= Task brief =
Could you filter the listing for lines with the word "shortest" and return them?

= Beginning of Section =

orthorhombic MgB₄ (space group Pnma, no. 62), (101) surface plane
functional: r2SCAN+rVV10
surface energy: 2.29 J/m2

hexagonal Al₆CoGe₂ (space group P-62m, no. 189)
functional: OFR2
volume: 15.7 Å³/atom

orthorhombic Zn₂Cu₃Ca (space group Cmmm, no. 65)
functional: r²SCAN
bulk modulus: 90 GPa

orthorhombic Sc₄GeTe₃ (space group Cmmm, no. 65)
functional: r2SCAN, for the best-conducting or the mean polarisation
remark: above a zero of ε1 at 1.04 eV that is too damped to count
energy of the lowest plasmon for the best-conducting or the mean polarisation: 16.46 eV

monoclinic MoNa₃N₃ (space group Cc, no. 9)
functional: DD-RSH-CAM with spin-orbit coupling
calculated excess of the least direct gap over the band gap by DD-RSH-CAM: 0.00 eV

monoclinic Hf₃KTe₆ (space group C2/m, no. 12)
functional: r²SCAN
plasma frequency along a: 3.00 eV
plasma frequency along b: 2.99 eV
plasma frequency along c: 0.82 eV

orthorhombic Y₂Si₃ (space group Imm2, no. 44), (013) surface plane
functional: r²SCAN
surface energy: 0.92 J/m2

rhombohedral ZrLa₆O₁₂ (space group R-3, no. 148), (21-31) surface plane
functional: r²SCAN
work function: 5.37 eV

Ca2Pd4In3 (space group Cmce)
functional: r²SCAN
plasma energy in r2SCAN: 4.19 eV
resistivity at 300 K of a square wire 8 nm wide in r2SCAN: 38.9 μΩ cm
phonon-limited resistivity at 77 K by Ziman's formula in r2SCAN: 4.70 μΩ cm
Drude lifetime of the electrons at 300 K in r2SCAN: 12.2 fs
rise of the phonon-limited resistivity with temperature at 300 K in r2SCAN: 0.346 % per K
ratio of the highest to the lowest resistivity by direction in r2SCAN: 1.26

Cu(IO3)2 (space group P21)
functional: r2SCAN+U
remark: without scattering by spins
lattice thermal conductivity along a at 300 K by the Boltzmann equation in r2SCAN+U: 1.82 W/(m K)
lattice thermal conductivity along b at 300 K by the Boltzmann equation in r2SCAN+U: 1.18 W/(m K)
lattice thermal conductivity along c at 300 K by the Boltzmann equation in r2SCAN+U: 1.73 W/(m K)
lattice thermal conductivity in its best direction at 300 K by the Boltzmann equation in r2SCAN+U: 2.17 W/(m K)
mean lattice thermal conductivity with one isotope of each element at 300 K by the Boltzmann equation in r2SCAN+U: 1.60 W/(m K)

rhombohedral Sc₂CI₂ (space group R-3m, no. 166)
functional: HSE06+D3
calculated least direct gap: 1.84 eV
calculated band gap with spin-orbit coupling: 0.18 eV
density: 5.42 g/cm³
energy above competing phases: -2 meV/atom

triclinic IrSbSe₄ (space group P-1, no. 2)
functional: r2SCAN+rVV10
density: 7.38 g/cm³
energy above competing phases: 110 meV/atom
cohesive energy: 3.76 eV/atom

tetragonal Fe₂ThGe₂ (space group I4/mmm, no. 139), (116) surface plane
functional: r²SCAN
surface energy: 1.34 J/m2

Sc3CuGa2 (space group P-3m1), (0001) surface
functional: r²SCAN
surface energy: 1.42 J/m2

monoclinic BeSiBiP (space group Cc, no. 9)
functional: G0W0@r2SCAN (with r2SCAN's spin-orbit coupling added)
calculated least direct gap by G0W0 with spin-orbit coupling: 0.93 eV
calculated excess of the least direct gap over the band gap by G0W0 with spin-orbit coupling: 0.06 eV

BaSi2-type BaGe₂
functional: r2SCAN+rVV10
density: 5.22 g/cm³
energy above competing phases: -48 meV/atom
cohesive energy: 4.09 eV/atom
measured: density 5.14 g/cm³ (orthorhombic BaSi2 type)

tetragonal Al₂GeSe (space group I-42d, no. 122)
functional: HSE
calculated band gap: 1.80 eV

Li2SrGeO4 (space group I-42m)
functional: r²SCAN
volume: 11.7 Å³/atom

monoclinic MnCuO₂
functional: r²SCAN
density: 5.45 g/cm³
energy above competing phases: -3 meV/atom
cohesive energy: 4.71 eV/atom
measured: density 5.46 g/cm³ (crednerite, calculated from X-ray cell)

monoclinic Bi₄La₂O₉ (space group C2, no. 5)
functional: r2SCAN+rVV10
density: 8.40 g/cm³
energy above competing phases: 48 meV/atom
cohesive energy: 5.10 eV/atom

Ti3C2 (space group P-3m1)
functional: r²SCAN
calculated band gap: 0.00 eV

tetragonal Sn₆Ru₄Ba (space group I-42m, no. 121)
functional: r2SCAN+rVV10, calibrated
isomer shift of ¹¹⁹Sn: 1.97 mm/s

LaTeI (space group Pmmn)
functional: a photodiode's simulation (drift-diffusion, with HSE06's gap and AMSET on r2SCAN's bands)
photodiode bandwidth: 0.85 GHz
bandwidth-efficiency product: 0.85 GHz
saturation current density: 46.0 A/cm²
quantum efficiency at 193 nm: 100 %

ZrReGe (space group P-62m)
functional: r²SCAN
formation energy: -0.62 eV/atom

Ni₃Fe (space group R3̄m), ε_biax = +1% in the (112̄0) plane, all other strains zero
functional: LDA
density of states within about 0.2 eV of the Fermi level: 1.196 states/eV per atom
mean Fermi velocity: 2.728 10⁵ m/s
spin polarisation near the Fermi level: -71.65 %
largest spin moment on one atom: 2.621 μB
experiment: unstrained Ni3Fe (phase not stated): ordered moment = 2.91 μB (for Fe)

rhombohedral boron subnitride B₁₃N₂
functional: LDA
density of states within about 0.4 eV of the Fermi level: 0.180 states/eV per atom

MoO₃ (space group Cmcm)
functional: r²SCAN+rVV10
volume: 12 Å³/atom
experiment: MoO3 (Pnma): volume = 12.68 Å³/atom (293 K, diffraction)

YCdInO₄ (space group R3m)
functional: SevenNet-0 (machine-learned potential)
bulk modulus: 112 GPa

ferroelectric orthorhombic ZrO₂
functional: RPBE
bulk modulus: 143 GPa
experiment: ZrO2 (P21/c): bulk modulus = 159 GPa (powder, 298 K, synchrotron X-ray diffraction under hydrostatic pressure)

ordered Ga₂.₅Al₂.₅C₃N (space group P3m1)
functional: PBEsol
lattice constant a: 3.306 Å
lattice constant c: 22.25 Å
density: 4.602 g/cm³
mean distance to the nearest neighbour: 1.946 Å
shortest distance from C to its first shell of neighbours: 1.889 Å
longest distance from C to its first shell of neighbours: 2.228 Å

AlB₃N₄ (space group P6̄m2)
functional: PBEsol
remark: doubtful: it includes the strain energy of another functional's geometry
energy of formation: -0.6 eV/atom

ordered Sc₀.₂₅In₀.₂₅Al₀.₅N (space group P4̄2m)
functional: r²SCANh
theoretical band gap: 3.5 eV

Rb₂WCl₆ (space group Fm3̄m), at 1.5 GPa
functional: PBE
lattice constant a: 9.870 Å
density: 3.920 g/cm³
mean distance to the nearest neighbour: 2.625 Å
shortest distance from Cl to its first shell of neighbours: 2.378 Å
longest distance from Cl to its first shell of neighbours: 2.378 Å
change in volume: -9.402 %
experiment: Rb2WCl6 (Fm-3m) at ambient pressure: a = 10.02 Å (synchrotron powder X-ray diffraction)

NaAuTe (space group P4/nmm)
functional: PBE
density: 7.439 g/cm³
mean distance to the nearest neighbour: 3.023 Å
lattice constant a: 4.617 Å
lattice constant c: 7.280 Å
mean distance from the Au site to its 4 nearest neighbours: 2.926 Å

cubic RbMgF₃
functional: LDA+U
theoretical band gap: 7.5 eV

Mo2Se3Te (space group P3m1), -1% biaxial strain in the (0001) plane
functional: PBE+D3(BJ)
remark: without LO-TO splitting
top optical phonon: 346 cm-1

= End of Section =

= Expected answer =
shortest distance from C to its first shell of neighbours: 1.889 Å
shortest distance from Cl to its first shell of neighbours: 2.378 Å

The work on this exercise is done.